John and Michelle McKenzie led a team of about 20 people from Bloomington, Ind. The group included members of the Church of the Good Shepherd and the Indiana University Christian Legal Society. Michelle, 24, is a law student at Indiana University.

“Unfortunately, because it is the law, it seems that logical arguments are more highly respected than maybe simply stating simple biblical truths,” Michelle Mckenzie said. “If you can share the Bible in a way that may be a convincing argument, you might reach someone for Christ.”

She walked away from the conference impressed.

“It was awesome,” she said. “[Mohler] really clarified the postmodern culture that we’re living in. I thought that was the most helpful, because you have to understand what you’re addressing in order to know what to share and how to share.”

Her husband, John, said the conference was helpful in giving him the tools to answer tough questions from people in daily encounters.

“You can actually address people who consider themselves intellectuals on their own grounds,” he said. “A lot of the professors [at the conference] are making it apparent that you shouldn’t be intimidated to address them on their own terms, because the Bible more than adequately equips us to give a hope for the reason within.”
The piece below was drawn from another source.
We ran DD-RSH-CAM on Mo on Zr's site in ZrO2 (Pca21) (remark: a further charge may be stable) and found that its highest thermodynamically stable charge state is 2 e. We ran r²SCAN with HSE06 band edges on interstitial Mo in alpha-AlF3 (R-3c) (remark: a lower state may be missing; the carriers may be the host's own; a charge may not be stable) and found that its highest thermodynamically stable charge state is 4 e. When Ca on Y's site in cubic Y2O3 (Ia-3) (on the 8a site with 6 O neighbours at a mean 2.28 Å) is calculated with r²SCAN with HSE06 band edges (remark: a further charge may be stable; this method missed its lab check), the highest thermodynamically stable charge state is 0.00 e and the minimum stable charge state is -1 e. We ran HSE on S replacing O (S_{O}) in alpha-Al₂O₃ (remark: a further charge may be stable) and found that its highest thermodynamically stable charge state is 4 e and its minimum stable charge state is 0.00 e. We ran DD-RSH-CAM on interstitial Al in HfSiO4 (I41/amd) (remark: a lower state may be missing; this method missed its lab check) and found that its highest thermodynamically stable charge state is 3 e. When W replacing Al (W_{Al}) in wurtzite AlN is calculated with DD-RSH-CAM, the highest thermodynamically stable charge state is 3 e and the minimum stable charge state is -2 e. When Y replacing C (Y_{C}) in 3C-SiC is calculated with HSE (remark: a charge may not be stable; not checked against measurements), the highest thermodynamically stable charge state is 4 e. When F replacing Si (F_{Si}) in FeSi-type RuSi is calculated with HSE (remark: a further charge may be stable; this method missed its lab check), the highest thermodynamically stable charge state is 1 e and the minimum stable charge state is -1 e. We ran HSE on Ru replacing Ti (Ru_{Ti}) in Pb₂ZrTiO₆ (R3m, #160) (remark: a charge may not be stable) and found that its highest thermodynamically stable charge state is 3 e. When Cu replacing Hf (Cu_{Hf}) in ferroelectric orthorhombic HfO₂ is calculated with HSE (remark: a charge may not be stable; the carriers may be the host's own; a further charge may be stable; this method missed its lab check), the highest thermodynamically stable charge state is 4 e. We ran HSE on P replacing Ge (P_{Ge}) in zinc-blende GeSi (F4̄3m, #216) (remark: a further charge may be stable; this method missed its lab check) and found that its highest thermodynamically stable charge state is 1 e and its minimum stable charge state is 0.00 e. When a Zn interstitial (Znᵢ) in monoclinic As₂Se₃ is calculated with HSE (remark: a further charge may be stable; a lower state may be missing; this method missed its lab check), the highest thermodynamically stable charge state is 2 e and the minimum stable charge state is 0.00 e. We ran HSE on Zr replacing Mo (Zr_{Mo}) in hexagonal MoTe₂ and found that its highest thermodynamically stable charge state is 0.00 e and its minimum stable charge state is -2 e. We ran HSE on Ce replacing Ti (Ce_{Ti}) in anatase TiO₂ (I4₁/amd, #141) (remark: a charge may not be stable; the carriers may be the host's own; not checked against measurements) and found that its highest thermodynamically stable charge state is 4 e. When a K interstitial (Kᵢ) in zinc-blende InAs (F4̄3m, #216) is calculated with r²SCAN+rVV10 with HSE06 band edges (remark: a lower state may be missing; this method missed its lab check), the highest thermodynamically stable charge state is 1 e and the minimum stable charge state is 0.00 e. When interstitial Pd in rutile SnO2 (P42/mnm) is calculated with DD-RSH-CAM (remark: a further charge may be stable; a lower state may be missing; this method missed its lab check), the highest thermodynamically stable charge state is 4 e and the minimum stable charge state is 0.00 e. When Mn replacing Zn (Mn_{Zn}) in ZnInGaO₄ (R3m, #160) is calculated with DD-RSH-CAM (remark: this method missed its lab check), the highest thermodynamically stable charge state is 3 e and the minimum stable charge state is 0.00 e. When Sb replacing Ge (Sb_{Ge}) in rhombohedral GeTe is calculated with DD-RSH-CAM (remark: a further charge may be stable; this method missed its lab check), the highest thermodynamically stable charge state is 1 e and the minimum stable charge state is 0.00 e. We ran HSE on Cd on La's site in hexagonal La2O3 (P-3m1) (remark: a charge may not be stable; a further charge may be stable; not checked against measurements) and found that its highest thermodynamically stable charge state is 1 e. When substitutional Pd (Pd_{Si}) in c-Si is calculated with HSE (remark: a further charge may be stable), the highest thermodynamically stable charge state is 0.00 e and the minimum stable charge state is -1 e. When Mg on Ga's site in zinc-blende GaSb (F-43m) is calculated with HSE (remark: not checked against measurements), the highest thermodynamically stable charge state is 0.00 e and the minimum stable charge state is -1 e. When O on As's site in zinc-blende AlAs (F-43m) is calculated with HSE (remark: this method missed its lab check), the highest thermodynamically stable charge state is 1 e and the minimum stable charge state is -1 e. We ran HSE on a P interstitial (Pᵢ) in β-MoSi₂ (P6₂22, #180) (remark: a lower state may be missing; a further charge may be stable; this method missed its lab check) and found that its highest thermodynamically stable charge state is 0.00 e. When Sn on Ga's site in CuAu-ordered GaAlAs2 (P-4m2) (an ordered alloy) is calculated with HSE (remark: a further charge may be stable; this method missed its lab check), the highest thermodynamically stable charge state is 1 e and the minimum stable charge state is 0.00 e. We ran DD-RSH-CAM on Cr replacing Hf (Cr_{Hf}) in HfZrO₄ (P1̄, #2) (ordered phase of the alloy) (remark: a further charge may be stable; this method missed its lab check) and found that its highest thermodynamically stable charge state is 1 e and its minimum stable charge state is -2 e. When H adatom on a freestanding 2H-WS₂ monolayer is calculated with HSE, the q_max (stable charge states) is 1 e and the lowest stable charge state is -1 e. We ran r²SCAN with HSE06 band edges on Y replacing B (Y_{B}) in zinc-blende BN and found that its highest thermodynamically stable charge state is 1 e and its minimum stable charge state is 0.00 e. When Na replacing Y (Na_{Y}) in Y₃Al₅O₁₂ garnet is calculated with DD-RSH-CAM (remark: a further charge may be stable), the highest thermodynamically stable charge state is 4 e and the minimum stable charge state is -2 e. We ran DD-RSH-CAM on Al replacing Ti (Al_{Ti}) in tetragonal BaTiO₃ (P4mm, #99) (remark: the perfect host is probably unstable at 0 K; this method missed its lab check) and found that its highest thermodynamically stable charge state is 1 e and its minimum stable charge state is -1 e. We ran r²SCAN with HSE06 band edges on substitutional Ru (Ru_{Ge}) in diamond-cubic Ge (Fd3̄m, #227) (remark: a further charge may be stable; this method missed its lab check) and found that its highest thermodynamically stable charge state is 0.00 e and its minimum stable charge state is -1 e. We ran HSE on Cu replacing Si (Cu_{Si}) in alpha-quartz SiO₂ (P3₂21, #154) (remark: the carriers may be the host's own; a charge may not be stable; this method missed its lab check) and found that its highest thermodynamically stable charge state is 1 e. We ran HSE on Sr on Ga's site in beta-Ga2O3 (C2/m) (on the 4i site with 6 O neighbours at a mean 2.00 Å) (remark: a lower state may be missing; the carriers may be the host's own; a charge may not be stable; a further charge may be stable; not checked against measurements) and found that its highest thermodynamically stable charge state is 1 e.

Mohler told the students that Christians today face a task different from that of any other generation.

Postmodernism “denies that there is any truth that can be determined and [that] should be accepted by all persons,” he said. “That is a more difficult apologetic task than the one faced in the last generation, which was between different groups contending for different universal truths.”

Mohler said people in past generations “could not avoid being formed — in terms of their worldview — in a way that was shaped by Christianity, even if they were not disciples of the Lord Jesus Christ and even if they rejected Christian truth.

“There was an understanding of truth, of truth that was objective and absolute and real and revealed,” he said. “Now we live in a time when most Americans think of themselves as homeless souls in an empty and only partially animated universe.”

The conference included lectures by Ware (on “Putting God in a Box: Modern Misconceptions about God”), James Parker (“What in the World is a Worldview?”), Steve Wellum (“Firm Foundation: What’s the Big Deal About the Bible?”), Tim Beougher (“What is Apologetics and How Can It Help My Witnessing?”), Chuck Lawless (“Touched by an Angel? Contemporary Spirituality vs. Authentic Christianity”), Ron Nash (“Jesus: The Only Way or Not?”) and Ted Cabal (“Unpopular Truth: How to Tell Your Friends the Truth About Their Sin”).

The “Give Me An Answer” Collegiate Conference lectures, to be available March 15 on the seminary’s Internet site, will be posted at www.sbts.edu/news/audio/speakers.html [3].